The Greatest Knight
The Unsung Story of the Queen's Champion
The legendary animosity between England’s Henry II and his wife and queen, Eleanor of Aquitaine, has been featured in fiction, nonfiction, and in the film The Lion in Winter. Elizabeth Chadwick reflects that tumultuous relationship through the perspective of a man nearly lost to history, William Marshal, the fourth son of a minor noble who rose to become the most famous knight of his time, as well as tutor in martial subjects to Henry and Eleanor’s three competitive sons.

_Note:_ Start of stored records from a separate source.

Simulation summary

TPSS predicts that Mg6InAl [P4/mmm] has a density of states within about 0.4 eV of the Fermi level of 0.427 states/eV per atom.

r²SCAN predicts that the (11-20) Sc4Ag2ZnGa surface [R-3m] (7.1 Å film) has a mean distance to the nearest neighbour of 2.832 Å, a distance between the film's outermost nuclei of 5.063 Å and a shortest distance between two atoms of 2.755 Å.

r²SCAN predicts that the (110) VMo surface [Fd-3m] (17.2 Å film) has a surface energy of 2.90 J/m2.

r2SCAN-L predicts that a Na atom occupying a Ba lattice site (site 2 of 2) in Ba2ZnO3 [C2/c] (1 in 8) has a net spin moment of the cell of 1 μB and a largest spin moment on one atom of 0.128 μB.

HSE gives a Ta atom occupying a Ru lattice site in FeSi-type ruthenium monosilicide [P213] (1 in 16) a computed gap between filled and empty levels of 0.000 eV.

In the historical novel The Greatest Knight, author Elizabeth Chadwick shines a light on the Middle Ages—an oft-used but still seldom well-understood time. William Marshal found his calling early in life, and trained hard to become a knight worthy of the tourneys that the King of France so loved, but which his own monarch prohibited. The novel follows Marshal from the time he was sent to the court of England’s King Stephen at the age of five as an honor-hostage, to his middle years as a landed noble and family man. During that time, Marshal not only learns knightly ways, but how to survive life in a royal court as well. Chadwick portrays Marshal as an intelligent man, though illiterate, and one to whom honor means everything. The spectacle of the tournament field and the horror of the battlefield are equally evoked in this novel, which brings to vibrant life the times and troubles of a man who lived through them. Marshal, in Chadwick’s expert hands, is a man contemporary readers can easily understand and root for, much like a modern sports hero with a definite code of ethics. Chadwick admits as much in her clever Author’s Note at the end of the book.
Readers of historical fiction should certainly enjoy this novel, and even those who’ve read other novels set in the Middle Ages may learn a few things. Never stuffy or dry, The Greatest Knight provides the kind of “real life” storytelling of times past for which all historical novels should strive.